INSTRUCTIONS FOR THE TASK: Reproduce exactly the lines that run from the start of the records below to the line with "Hf 10.216 -0.199 -6.78", inclusive.

INFORMATION SUPPLIED:
+---+
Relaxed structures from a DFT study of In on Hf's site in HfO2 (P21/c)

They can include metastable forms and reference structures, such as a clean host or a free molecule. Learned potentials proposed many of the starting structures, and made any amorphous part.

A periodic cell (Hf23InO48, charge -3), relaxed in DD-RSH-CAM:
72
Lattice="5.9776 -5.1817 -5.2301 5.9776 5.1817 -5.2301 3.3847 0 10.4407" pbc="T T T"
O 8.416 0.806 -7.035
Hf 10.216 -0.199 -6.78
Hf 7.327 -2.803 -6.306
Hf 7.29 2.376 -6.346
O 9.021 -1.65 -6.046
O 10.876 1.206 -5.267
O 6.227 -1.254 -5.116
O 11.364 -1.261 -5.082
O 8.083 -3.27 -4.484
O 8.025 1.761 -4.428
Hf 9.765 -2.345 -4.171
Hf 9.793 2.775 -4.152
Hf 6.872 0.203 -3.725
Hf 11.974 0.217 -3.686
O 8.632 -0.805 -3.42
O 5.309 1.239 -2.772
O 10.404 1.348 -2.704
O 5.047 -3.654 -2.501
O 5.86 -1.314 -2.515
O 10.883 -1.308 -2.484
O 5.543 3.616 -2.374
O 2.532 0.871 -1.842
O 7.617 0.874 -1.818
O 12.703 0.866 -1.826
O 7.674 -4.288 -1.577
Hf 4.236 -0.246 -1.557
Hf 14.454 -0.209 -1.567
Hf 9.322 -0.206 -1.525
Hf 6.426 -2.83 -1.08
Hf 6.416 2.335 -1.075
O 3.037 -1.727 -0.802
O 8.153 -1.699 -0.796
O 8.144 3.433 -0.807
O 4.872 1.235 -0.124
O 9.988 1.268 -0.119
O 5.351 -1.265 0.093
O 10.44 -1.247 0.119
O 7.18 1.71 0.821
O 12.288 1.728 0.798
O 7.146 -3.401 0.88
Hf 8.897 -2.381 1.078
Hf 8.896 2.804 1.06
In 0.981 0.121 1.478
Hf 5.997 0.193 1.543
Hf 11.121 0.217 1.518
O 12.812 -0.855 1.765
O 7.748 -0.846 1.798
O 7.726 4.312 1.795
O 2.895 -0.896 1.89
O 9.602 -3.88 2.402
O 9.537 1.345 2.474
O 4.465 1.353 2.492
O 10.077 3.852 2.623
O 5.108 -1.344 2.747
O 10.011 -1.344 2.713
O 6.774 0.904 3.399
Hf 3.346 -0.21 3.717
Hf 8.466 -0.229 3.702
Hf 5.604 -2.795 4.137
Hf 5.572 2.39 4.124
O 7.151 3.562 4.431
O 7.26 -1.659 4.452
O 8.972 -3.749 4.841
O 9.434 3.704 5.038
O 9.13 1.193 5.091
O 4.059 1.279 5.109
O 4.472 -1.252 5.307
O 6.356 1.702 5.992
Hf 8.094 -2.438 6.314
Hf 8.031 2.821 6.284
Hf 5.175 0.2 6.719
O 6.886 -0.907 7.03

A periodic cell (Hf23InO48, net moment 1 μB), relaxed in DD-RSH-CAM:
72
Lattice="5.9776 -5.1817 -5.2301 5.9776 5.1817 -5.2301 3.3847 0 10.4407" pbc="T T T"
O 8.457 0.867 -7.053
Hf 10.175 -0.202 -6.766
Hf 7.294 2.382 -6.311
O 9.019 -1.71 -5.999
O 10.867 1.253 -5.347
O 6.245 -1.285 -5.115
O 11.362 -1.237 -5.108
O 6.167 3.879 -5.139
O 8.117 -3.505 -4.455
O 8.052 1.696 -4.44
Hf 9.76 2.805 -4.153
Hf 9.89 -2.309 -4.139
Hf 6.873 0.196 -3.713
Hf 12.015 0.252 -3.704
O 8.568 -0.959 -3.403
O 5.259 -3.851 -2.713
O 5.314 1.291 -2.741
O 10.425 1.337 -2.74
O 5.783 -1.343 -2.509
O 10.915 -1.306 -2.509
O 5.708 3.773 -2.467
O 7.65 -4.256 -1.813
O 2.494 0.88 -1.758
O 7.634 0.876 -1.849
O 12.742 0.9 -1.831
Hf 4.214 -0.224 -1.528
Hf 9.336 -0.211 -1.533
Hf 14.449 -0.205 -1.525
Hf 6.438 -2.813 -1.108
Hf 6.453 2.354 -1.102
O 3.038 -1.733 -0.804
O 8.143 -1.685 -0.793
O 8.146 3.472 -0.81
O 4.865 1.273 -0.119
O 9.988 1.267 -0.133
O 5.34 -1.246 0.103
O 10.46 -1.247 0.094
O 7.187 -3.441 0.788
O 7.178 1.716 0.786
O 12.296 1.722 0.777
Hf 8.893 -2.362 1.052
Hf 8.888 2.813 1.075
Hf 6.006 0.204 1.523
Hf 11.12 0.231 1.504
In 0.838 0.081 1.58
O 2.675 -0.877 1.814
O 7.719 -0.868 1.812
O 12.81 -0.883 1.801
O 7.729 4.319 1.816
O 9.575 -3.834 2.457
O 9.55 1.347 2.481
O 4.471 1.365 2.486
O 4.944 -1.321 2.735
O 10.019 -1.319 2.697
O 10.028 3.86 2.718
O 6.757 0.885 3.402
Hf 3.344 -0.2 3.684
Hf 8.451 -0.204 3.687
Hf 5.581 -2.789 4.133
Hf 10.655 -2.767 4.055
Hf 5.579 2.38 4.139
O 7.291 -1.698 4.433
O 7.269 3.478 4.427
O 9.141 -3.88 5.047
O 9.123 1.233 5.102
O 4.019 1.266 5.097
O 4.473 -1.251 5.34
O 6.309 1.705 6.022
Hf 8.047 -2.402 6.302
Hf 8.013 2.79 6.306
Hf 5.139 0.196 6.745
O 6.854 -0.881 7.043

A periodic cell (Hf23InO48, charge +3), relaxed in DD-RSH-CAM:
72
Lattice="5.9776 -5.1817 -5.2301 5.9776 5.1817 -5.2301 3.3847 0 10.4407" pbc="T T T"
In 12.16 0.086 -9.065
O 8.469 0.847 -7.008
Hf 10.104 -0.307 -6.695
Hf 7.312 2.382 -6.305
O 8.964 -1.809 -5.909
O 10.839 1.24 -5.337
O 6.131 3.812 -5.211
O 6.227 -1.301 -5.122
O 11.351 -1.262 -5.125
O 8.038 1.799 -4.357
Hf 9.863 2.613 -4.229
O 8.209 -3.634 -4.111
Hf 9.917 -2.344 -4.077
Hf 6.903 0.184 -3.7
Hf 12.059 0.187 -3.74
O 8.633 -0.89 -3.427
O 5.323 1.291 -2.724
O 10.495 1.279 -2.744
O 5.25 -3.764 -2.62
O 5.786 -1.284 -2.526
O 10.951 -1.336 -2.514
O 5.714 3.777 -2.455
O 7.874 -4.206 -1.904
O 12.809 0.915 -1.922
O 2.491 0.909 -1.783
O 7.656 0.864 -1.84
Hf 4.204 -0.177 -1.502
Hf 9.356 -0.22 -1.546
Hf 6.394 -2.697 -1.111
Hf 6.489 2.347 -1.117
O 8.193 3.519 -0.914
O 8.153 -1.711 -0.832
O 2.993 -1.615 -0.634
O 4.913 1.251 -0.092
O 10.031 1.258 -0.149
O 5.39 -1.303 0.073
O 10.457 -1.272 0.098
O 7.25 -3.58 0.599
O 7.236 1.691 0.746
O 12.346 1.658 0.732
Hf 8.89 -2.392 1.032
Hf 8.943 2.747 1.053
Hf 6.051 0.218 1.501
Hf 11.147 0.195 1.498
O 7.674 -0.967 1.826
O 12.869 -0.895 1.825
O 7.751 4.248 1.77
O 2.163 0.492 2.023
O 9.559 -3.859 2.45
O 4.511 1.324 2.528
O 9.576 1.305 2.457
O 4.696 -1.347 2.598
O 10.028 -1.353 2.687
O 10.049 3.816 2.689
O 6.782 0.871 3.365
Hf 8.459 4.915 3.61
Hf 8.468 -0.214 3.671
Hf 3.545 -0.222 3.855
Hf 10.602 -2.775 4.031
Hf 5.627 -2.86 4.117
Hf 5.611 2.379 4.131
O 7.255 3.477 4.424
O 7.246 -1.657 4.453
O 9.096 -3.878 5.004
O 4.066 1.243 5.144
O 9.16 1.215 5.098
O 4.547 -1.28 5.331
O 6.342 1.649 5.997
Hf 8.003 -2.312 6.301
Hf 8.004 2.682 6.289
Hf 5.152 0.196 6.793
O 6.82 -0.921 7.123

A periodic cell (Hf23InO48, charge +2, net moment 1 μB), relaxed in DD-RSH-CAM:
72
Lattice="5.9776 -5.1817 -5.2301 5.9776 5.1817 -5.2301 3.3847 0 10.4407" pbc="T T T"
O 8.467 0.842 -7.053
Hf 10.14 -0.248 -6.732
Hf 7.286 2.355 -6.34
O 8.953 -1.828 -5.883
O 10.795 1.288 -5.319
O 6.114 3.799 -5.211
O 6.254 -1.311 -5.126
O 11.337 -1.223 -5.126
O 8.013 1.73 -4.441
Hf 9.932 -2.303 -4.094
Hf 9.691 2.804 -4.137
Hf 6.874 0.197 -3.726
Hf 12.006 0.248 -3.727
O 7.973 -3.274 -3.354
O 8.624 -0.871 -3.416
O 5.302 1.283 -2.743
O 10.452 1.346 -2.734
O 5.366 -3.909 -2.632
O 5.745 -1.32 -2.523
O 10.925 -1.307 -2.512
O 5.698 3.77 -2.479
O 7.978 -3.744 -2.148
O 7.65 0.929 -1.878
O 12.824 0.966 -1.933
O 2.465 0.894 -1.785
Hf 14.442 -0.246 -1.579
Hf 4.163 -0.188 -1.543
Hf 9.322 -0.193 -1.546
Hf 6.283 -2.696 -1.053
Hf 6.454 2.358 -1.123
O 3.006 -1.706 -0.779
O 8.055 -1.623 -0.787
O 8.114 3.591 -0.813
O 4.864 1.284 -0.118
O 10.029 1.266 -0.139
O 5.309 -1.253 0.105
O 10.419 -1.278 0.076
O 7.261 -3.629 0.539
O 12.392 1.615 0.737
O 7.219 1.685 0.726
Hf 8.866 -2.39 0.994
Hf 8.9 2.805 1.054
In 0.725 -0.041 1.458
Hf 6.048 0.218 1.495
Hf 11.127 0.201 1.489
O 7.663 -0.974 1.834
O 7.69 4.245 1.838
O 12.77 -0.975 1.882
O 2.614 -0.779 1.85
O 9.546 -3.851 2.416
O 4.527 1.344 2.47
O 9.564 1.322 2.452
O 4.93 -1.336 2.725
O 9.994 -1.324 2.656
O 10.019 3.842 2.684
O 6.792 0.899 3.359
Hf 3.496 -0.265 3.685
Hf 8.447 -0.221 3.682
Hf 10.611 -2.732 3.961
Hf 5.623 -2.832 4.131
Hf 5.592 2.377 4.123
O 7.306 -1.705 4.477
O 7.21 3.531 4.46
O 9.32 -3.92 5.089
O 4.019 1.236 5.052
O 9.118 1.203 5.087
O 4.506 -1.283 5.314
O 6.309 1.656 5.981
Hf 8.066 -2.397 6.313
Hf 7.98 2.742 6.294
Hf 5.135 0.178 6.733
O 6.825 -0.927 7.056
+---+
RESULT OF THIS EXERCISE:
Relaxed structures from a DFT study of In on Hf's site in HfO2 (P21/c)

They can include metastable forms and reference structures, such as a clean host or a free molecule. Learned potentials proposed many of the starting structures, and made any amorphous part.

A periodic cell (Hf23InO48, charge -3), relaxed in DD-RSH-CAM:
72
Lattice="5.9776 -5.1817 -5.2301 5.9776 5.1817 -5.2301 3.3847 0 10.4407" pbc="T T T"
O 8.416 0.806 -7.035
Hf 10.216 -0.199 -6.78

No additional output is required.